Taking Charge of Your Family’s Finances
Most of the time, after separation, the standard of living of both spouses drops because the same income now has to support two households instead of one.
Steps to Get Control over Finances
1. Review your family’s overall financial picture
- Summarize your financial life as it is at this moment.
- Make a record of everything you own (assets) and everything that you owe (liabilities).
- Expect your income to drop after you separate.
2. Live by a budget
A budget, or spending plan, can help you balance expenses with income, and help you make good choices with your money.
A budget is a tool that puts you in control of your money to meet family needs and wants. It will show how much money you have, where it needs to go to meet your needs, and when you will be able to reach your goals. A budget puts you in control.
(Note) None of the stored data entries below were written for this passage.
First-principles data

We ran PBE0-D3(BJ)//ωB97X-D3(BJ) on the gas-phase dissociation SiCl(NMe2)2 → Si(NMe2)2 + Cl (remark: not checked against measurements) and found that its bond dissociation energy at 0 K is 3.05 eV.
We ran ωB97M-V//ωB97X-D3(BJ) on the gas-phase dissociation WCl5(NHMe) → WCl4(NHMe) + Cl (remark: not checked against measurements) and found that its bond dissociation energy at 0 K is 1.81 eV.
We ran ωB97M-V//ωB97X-D3(BJ) on the gas-phase dissociation Cu(OH)(dmap) → Cu(dmap) + OH (dmap: 1-dimethylamino-2-propoxo) (remark: not checked against measurements) and found that its bond dissociation energy at 0 K is 3.29 eV.
We ran B2GP-PLYP-D3(BJ)//ωB97X-D3(BJ) on the gas-phase dissociation Sn(allyl)Cl3 → SnCl3 + allyl (remark: not checked against measurements) and found that its bond dissociation energy at 0 K is 2.28 eV.
When the gas-phase dissociation C2F3 → CF2 + CF (parent molecule: trifluorovinyl radical) is calculated with PBE0-D3(BJ)//ωB97X-D3(BJ) (remark: not checked against measurements), the bond dissociation energy at 0 K is 3.17 eV.
When the gas-phase dissociation NEt3 → NEt2 + C2H5 (parent molecule: triethylamine) is calculated with r²SCAN-D4//ωB97X-D3(BJ) (remark: not checked against measurements), the bond dissociation energy at 0 K is 2.70 eV.
When the gas-phase dissociation Ga(C5Me5)Me → GaMe + C5Me5 is calculated with ωB97M-V//ωB97X-D3(BJ) (remark: not checked against measurements), the bond dissociation energy at 0 K is 1.02 eV.
We ran PBE0-D3(BJ)//ωB97X-D3(BJ) on the gas-phase dissociation PtMe3(OH) → PtMe3 + OH (remark: not checked against measurements) and found that its bond dissociation energy at 0 K is 2.99 eV.
When the gas-phase dissociation WOCl4(OH2) → WOCl3(OH2) + Cl is calculated with PBE0-D3(BJ)//ωB97X-D3(BJ) (remark: not checked against measurements), the bond dissociation energy at 0 K is 2.62 eV.
When the gas-phase dissociation BuPO3H2 → CH3CH2CH2CH2PO2OH + H (parent molecule: butylphosphonic acid) is calculated with PBE0-D3(BJ)//ωB97X-D3(BJ) (remark: not checked against measurements), the bond dissociation energy at 0 K is 4.59 eV.
We ran PBE0-D3(BJ)//ωB97X-D3(BJ) on the gas-phase dissociation GeHFCl → GeFCl + H (remark: not checked against measurements) and found that its bond dissociation energy at 0 K is 1.17 eV.
We ran B2GP-PLYP-D3(BJ)//ωB97X-D3(BJ) on the splitting of a free SiOF(OH) molecule into neutral SiO(OH) and F fragments (remark: not checked against measurements) and found that its bond dissociation energy at 0 K is 6.26 eV.
We ran r²SCAN-D4//ωB97X-D3(BJ) on gas-phase Co(CO)2(NO)(N2) fragmentation yielding Co(CO)2(NO) and N2 (remark: not checked against measurements) and found that its bond dissociation energy at 0 K is 0.83 eV.
We ran r²SCAN-D4//ωB97X-D3(BJ) on the splitting of a free SbO2Cl molecule into neutral SbOCl and O fragments (remark: not checked against measurements) and found that its bond dissociation energy at 0 K is 2.34 eV.
We ran r²SCAN-D4//ωB97X-D3(BJ) on the gas-phase dissociation SiH2(SiMe3) → SiH(SiMe3) + H (remark: not checked against measurements) and found that its bond dissociation energy at 0 K is 3.39 eV.
When the splitting of a free AsHF molecule into neutral AsH and F fragments is calculated with ωB97M-V//ωB97X-D3(BJ) (remark: not checked against measurements), the bond dissociation energy at 0 K is 4.24 eV.
We ran B2GP-PLYP-D3(BJ)//ωB97X-D3(BJ) on the gas-phase dissociation SnCl4(NMe3) → SnCl3(NMe3) + Cl (remark: not checked against measurements) and found that its bond dissociation energy at 0 K is 3.28 eV.
When the gas-phase dissociation TiCl2(OH)2 → TiCl(OH)2 + Cl is calculated with B2GP-PLYP-D3(BJ)//ωB97X-D3(BJ) (remark: not checked against measurements), the bond dissociation energy at 0 K is 4.11 eV.
When the splitting of a free HfF4(CO) molecule into neutral HfF3(CO) and F fragments is calculated with ωB97M-V//ωB97X-D3(BJ) (remark: not checked against measurements), the bond dissociation energy at 0 K is 6.63 eV.
When the gas-phase dissociation SiH3(CH2SiMe3) → SiH2(CH2SiMe3) + H is calculated with ωB97M-V//ωB97X-D3(BJ) (remark: not checked against measurements), the bond dissociation energy at 0 K is 3.92 eV.
We ran r²SCAN-D4//ωB97X-D3(BJ) on bond scission in a free Zn(NiPr2) molecule yielding Zn and NiPr2 (remark: not checked against measurements) and found that its bond dissociation energy at 0 K is 0.56 eV.
We ran PBE0-D3(BJ)//ωB97X-D3(BJ) on the gas-phase dissociation SiH3(hfac) → SiH3 + hfac (hfac: hexafluoroacetylacetonato) (remark: not checked against measurements) and found that its bond dissociation energy at 0 K is 3.94 eV.
When the splitting of a free SiCl2(OH) molecule into neutral SiCl(OH) and Cl fragments is calculated with ωB97M-V//ωB97X-D3(BJ) (remark: not checked against measurements), the bond dissociation energy at 0 K is 2.57 eV.
When the gas-phase dissociation WMe → W + CH3 is calculated with ωB97M-V//ωB97X-D3(BJ) (remark: not checked against measurements; a ground state's spin is unsure), the bond dissociation energy at 0 K is 2.71 eV.
We ran PBE0-D3(BJ)//ωB97X-D3(BJ) on gas-phase HfCl(NH2)2 fragmentation yielding HfCl(NH2) and NH2 (remark: not checked against measurements; the spin-orbit correction may lower a closed shell slightly too much) and found that its bond dissociation energy at 0 K is 4.48 eV.
We ran ωB97M-V//ωB97X-D3(BJ) on the gas-phase dissociation GaCl(NMe3) → Ga(NMe3) + Cl (remark: not checked against measurements) and found that its bond dissociation energy at 0 K is 4.87 eV.
When the gas-phase dissociation InCl2(NMe3) → InCl(NMe3) + Cl is calculated with PBE0-D3(BJ)//ωB97X-D3(BJ) (remark: not checked against measurements), the bond dissociation energy at 0 K is 2.43 eV.
When gas-phase In(SH)2 fragmentation yielding In(SH) and SH is calculated with r²SCAN-D4//ωB97X-D3(BJ) (remark: not checked against measurements), the bond dissociation energy at 0 K is 1.54 eV.
We ran ωB97M-V//ωB97X-D3(BJ) on the gas-phase dissociation Cu(acac)(SMe2) → Cu(SMe2) + acac (acac: acetylacetonato) (remark: not checked against measurements) and found that its bond dissociation energy at 0 K is 4.17 eV.
We ran CCSD(T)//ωB97X-D3(BJ) on the splitting of a free BF2(NH2) molecule into neutral BF(NH2) and F fragments (remark: not checked against measurements) and found that its bond dissociation energy at 0 K is 7.31 eV.
When gas-phase HCOOH fragmentation yielding HCO and OH (parent molecule: formic acid) is calculated with ωB97M-V//ωB97X-D3(BJ) (remark: not checked against measurements), the bond dissociation energy at 0 K is 4.64 eV.
We ran B2GP-PLYP-D3(BJ)//ωB97X-D3(BJ) on the gas-phase dissociation Ir(Me-amd) → Ir + Me-amd (Me-amd: N,N'-dimethylacetamidinato) (remark: not checked against measurements; includes a large, rough spin-orbit shift) and found that its bond dissociation energy at 0 K is 3.29 eV.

With a budget, family members :
- Can increase their chance of making payments on time
- Decide what they can and cannot afford
- Increase savings for large or unexpected expenses
- Reduce impulse spending
- Reduce debt
3. If you own your home, decide if you can afford to keep it
Keeping your home may be your preference, but it may not make financial sense. The equity in the house won't pay the bills. You may end up asset rich but income poor.
If it makes sense for one of you to keep the house, that parent may want to pre-qualify for a mortgage before taking the other parent’s name off the title to the house.
4. Reduce spending
After separation you may need to evaluate your expenses and make decisions about what you can and can’t afford. Depending on your lifestyle, you may need to ask yourself:
- Should I work or stay home?
- How often can we eat out?
- What extra school expenses are manageable?
- How much entertainment can we afford?
To reduce spending:
- Know what you spend your money on, and where you spend it.
- Stop spending that increases debt. Pay cash for necessary items like food and shelter, but don’t buy any lifestyle products on credit.
- If you don’t own it now, don’t buy it.
5. Decrease your debt
- Do not use credit to postpone a crisis.
- Do not use credit lines for anything but essential expenses, and only for a short period of time.
- Implement a plan to cancel joint accounts and pay out existing debt.
- Be careful to compare the rates for bank debt with bank credit card debt, store credit card debt and money mart loans. The rates of interest will be very different and much higher than the bank debt.